The value of trust to both politicians and businesses cannot be overstated.
With it comes a licence to operate and the freedom to make controversial decisions. Without it, every judgement is questioned, every decision subject to withering scrutiny.
The details of Blair's credibility gap on Iraq are unambiguous. An NOP poll this week claimed that 60 per cent of the population believed he had lied over the threat posed by Iraq. Two-fifths said he should resign.
And yet, the sort of trust needed to govern effectively is not one-dimensional.
It is perfectly conceivable to trust someone on one issue, but not on another - to allow some latitude on public services, say, while condemning his alleged deceit on Iraq.
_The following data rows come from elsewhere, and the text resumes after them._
O -2.612 -9.352 -0.502
O -5.197 -10.28 -0.4
O 1.575 -7.824 -0.403
O 1.631 -2.992 -0.411
O -8.554 -13.961 0.133
O -1.112 -11.834 0.052
O -1.481 -6.837 0.155
O -7.962 -9.219 0.312
O -1.197 -2.101 0.286
O -5.197 -14.609 0.434
O -10.429 -10.128 0.569
O -4.042 -7.619 0.588
O -3.668 -12.194 0.738
O 2.386 -5.38 0.658
O -3.837 -2.608 0.798
Hf -6.782 -13.737 1.121
Te -2.258 -8.261 1.118
Hf -5.327 -5.846 1.074
Te -2.206 -3.504 1.197
Te -8.755 -10.714 1.3
Te -8.714 -5.901 1.311
Hf -4.931 -10.642 1.51
O -0.607 -9.041 1.452
Hf 1.231 -8.268 1.553
O -7.072 -6.726 1.563
O -0.578 -4.288 1.617
O -3.169 -5.112 1.862
O -5.713 -4.241 2.009
O -3.117 -9.706 2.176
O -9.796 -7.176 2.228
O -6.047 -9.316 2.33
O 0.657 -6.716 2.508
O -2.146 -7.4 2.836
O -8.353 -4.765 2.882
O -4.814 -6.758 3.066
Te -3.156 -5.986 3.599
Te -2.695 -10.678 3.948
Hf -5.871 -3.846 3.88
O -7.649 -2.777 4.486

Hf in place of one O atom (Hf11O49Te10, charge +7, atomic moments summing to 0.8 μB), loosely relaxed in r2SCAN:
70
Lattice="6.6361 -7.1522 -0.0405 -8.0861 -2.3841 5.3336 -5.1861 -7.1522 -5.2527" pbc="T T T"
Te -1.088 -13.214 -4.115
Hf -3.986 -6.962 -4.037
O 0.773 -13.447 -3.881
Hf -3.876 -10.707 -3.909
O -1.752 -9.79 -3.258
O -4.365 -8.843 -3.178
O -1.838 -14.579 -3.081
O -0.571 -11.974 -2.696
O -0.647 -7.379 -2.46
O -7.205 -9.748 -2.344
O -3.306 -6.71 -2.087
O -3.163 -11.539 -2.003
O 3.6 -9.114 -2.037
O -9.855 -9.142 -1.831
Te -1.643 -5.908 -1.503
Te -1.518 -10.76 -1.445
Te -8.153 -8.416 -1.296
Hf 1.831 -5.998 -1.312
O 0.094 -9.922 -1.23
Hf -4.678 -8.547 -1.218
O -6.463 -7.586 -1.051
O 0.043 -5.222 -1.115
Hf -4.538 -12.983 -1.041
Hf 2.047 -9.833 -0.956
O -6.605 -12.75 -0.749
O -4.915 -4.757 -0.674
O -9.012 -11.626 -0.645
O -2.53 -9.32 -0.573
O 4.156 -6.931 -0.605
O -5.095 -10.286 -0.498
O -2.577 -4.404 -0.521
O 1.574 -7.843 -0.358
O -9.183 -6.963 -0.406
O 1.641 -3.006 -0.443
O -8.483 -14.057 0.111
O -1.165 -11.848 0.079
O -1.448 -6.858 0.152
O -1.266 -2.1 0.245
O -7.818 -9.396 0.327
O -5.254 -14.536 0.491
O -10.399 -10.046 0.549
O -4.013 -7.634 0.577
O 2.433 -5.367 0.658
O -3.766 -12.214 0.77
O -3.847 -2.619 0.898
Te -2.248 -8.283 1.119
Hf -5.375 -5.912 1.133
Hf -6.844 -13.684 1.166
Te -2.173 -3.515 1.223
Te -8.781 -10.741 1.268
Te -8.787 -5.933 1.317
Hf -5.078 -10.54 1.438
O -0.597 -9.055 1.472
Hf 1.22 -8.247 1.614
O -7.141 -6.738 1.574
O -0.53 -4.285 1.607
O -6.972 -11.665 1.686
O -3.154 -5.046 1.967
O -5.733 -4.271 2.035
O -3.141 -9.759 2.121
O -9.853 -7.243 2.231
O -5.898 -9.073 2.285
O 0.675 -6.669 2.528
O -2.154 -7.428 2.831
O -8.452 -4.842 2.904
O -4.796 -6.689 3.106
Te -3.117 -6.004 3.623
Te -2.775 -10.703 3.885
Hf -5.9 -3.834 3.889
O -7.691 -2.819 4.464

The Labour Party, of course, trusts Blair on neither. But then, as was underlined anew by his speech in Bournemouth, the leader's cool relations with the party have always been offset by the fact that he commands popularity in the wider electorate. Polls this week suggesting a continuing Labour lead over the Tories and the Liberal Democrats can only confirm that view.
So those advising the Prime Minister clearly feel all is not lost on issues outside the Iraq quagmire. The launch of what Blair called the largest policy consultation exercise in British history will have lobbyists rubbing their hands in anticipation. For a leader beset by allegations of arrogance and ignoring advice, it was also a PR masterstroke.